An oscilloscope is the experimental physicist's most important tool, and has been since the 1930s. Essentially all physics experiments operate by transforming a physical effect into an electrical signal, and the oscilloscope is used to make plots of electrical signals vs time. The analog scopes we have in the lab are over 10 years old and obsolescent, but have all the functions needed for our experiments, and you need to first learn to use an analog scope to properly use a digital scope. At present, it is possible to make your PC into a high-performance digital scope using a relatively inexpensive plug-in card. However, for high-frequency and precision applications, it is still necessary to invest $5K or more in a good HP, Tektronix, or LeCroy GHz scope. Most of the controls and functions described are present in both analog and digital scopes. If you have not used a scope since freshman lab, start by reviewing the functions described below.

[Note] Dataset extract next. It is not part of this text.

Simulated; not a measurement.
{"formula": "KAgPuCl6", "space_group": "P-31c", "property": "Bader charges", "method": {"name": "r²SCAN+U (U = 1 eV on Pu), with Bader's analysis of the density", "program": "our DFT code", "known_error": "In our tests on over 100 crystals, our DFT code's and VASP's mean charges of an element differed by 0.01 e in the median, and by about 0.3 e at most, in perchlorates, where our DFT code's match a calculation with all the electrons."}, "notes": ["A Bader charge is not an oxidation state: in a salt it's usually smaller, and in an alloy it also counts how the atoms share the space.", "Our own script averages the atoms' charges, and gives any maximum of the density on a bond between two like atoms of a non-metal or metalloid to those atoms.", "The values leave out spin–orbit coupling.", "The remaining notes are on the crystal's structure and ground state.", "An order of f orbitals can distort a crystal far more here than it really does.", "r²SCAN+U can choose the wrong magnetic order, or give one to a crystal that really has none."], "caution": "The crystal's structure or ground state is in some doubt; see the notes after the results.", "values": {"mean_charges_e": {"K": 0.89, "Ag": 0.65, "Pu": 2.31, "Cl": -0.64}, "mean_basin_volumes_Å3": {"K": 22.4, "Ag": 19.7, "Pu": 18.1, "Cl": 34.5}}, "structure": {"cell": {"a": 6.904, "c": 13.748}, "sites": [["K", "2b", 0, 0, 0], ["Ag", "2c", "1/3", "2/3", 0.25], ["Pu", "2d", "2/3", "1/3", 0.25], ["Cl", "12i", 0.0153, 0.3661, 0.6401]], "relaxed_in": "r²SCAN+U (U = 1 eV on Pu)", "starting_structure": "a calculated one from the Alexandria database"}, "ground_state": {"method": "r²SCAN+U", "program": "our DFT code", "energy_above_hull_meV_per_atom": 9, "magnetic_order": "ferromagnetic", "kind_of_order_is_decided_in_this_method": false}, "notes_on_the_results": {"notes": ["The basins leave out 6% of the cell, where the density is under 0.001 electrons per bohr³.", "The remaining notes are on the crystal's structure and ground state.", "The ground state's moments on plutonium are the spins alone, without the orbital moments that spin–orbit coupling brings. The real moments on plutonium, and their order, may be quite different, or they may vanish.", "The magnetic order is undecided, since the lowest states are too close to rank with confidence.", "An order of the f orbitals strains the crystal by up to 1.3% and shifts atoms by up to 0.05 Å, which is averaged out in the structure that is given."]}, "run_times": {"this_property": ["Our DFT code, r²SCAN+U single point with Bader charges (18 atoms, 75 k-points, spin-polarised): 94 s on 16 vCPUs (Intel Xeon)."]}}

1. Connections and termination

Because scopes are used to view high frequency signals, we generally use 50-ohm coax cable for connections. Scopes are normally equipped with standard BNC coax connectors (BNC stands for "Berkeley Nucleonics Corp.", a company founded in the 1950s which still manufactures equipment used for nuclear physics research). Newer equipment uses the more compact LEMO connectors (LEMO is a Swiss company similar to BNC in origins), and RG-174 coax. Remember, coax is not just "wire", it is a waveguide, so you need to terminate coax cabling properly to avoid reflected signals. The usual procedure is to simply put a BNC tee connector on the scope, with the signal cable on one ear of the tee and a 50-ohm terminator on the other.

2. Bandwidth

The frequency rating of the scope indicates the minimum feature size the scope can display: for example, a 100 MHz scope can display pulses no smaller than 10 nsec wide, while a 1 GHz rating is needed to observe features as small as 1 nsec. Some scopes let you deliberately reduce the bandwidth to "smooth" noisy traces. Also, note that if you are working near the bandwidth limit of your scope, what you see on the display may be slower than reality. If f is the bandwidth rating of a scope in MHz, it would display an ideal pulse (perfectly vertical edge) with apparent risetime t_SCOPE = (350 / f ) nsec. In general, the displayed risetime for a pulse is approximately related to its true risetime by t²_DISP = t²_TRUE + t²_SCOPE .

3. Coupling

Input signals can be "DC coupled" or "AC coupled". The latter means that the scope is isolated from the source by a capacitor, so any DC level present is blocked and you see only the time-varying component of the signal. DC coupling means you can use the scope as an absolute voltmeter; it will show time-varying signals superposed on any DC levels present.

4. Alternate vs Chop

Useful scopes have "dual traces" allowing you to comparing one signal to another. Analog scopes have only one CRT beam, so the two channels can either be traced alternately, or the beam can switch from one to the other several times in mid-sweep (chopping). Most also have an option to add the two channels and display the sum as one trace. Digital scopes show stored signals on a computer display, so these controls are not relevant.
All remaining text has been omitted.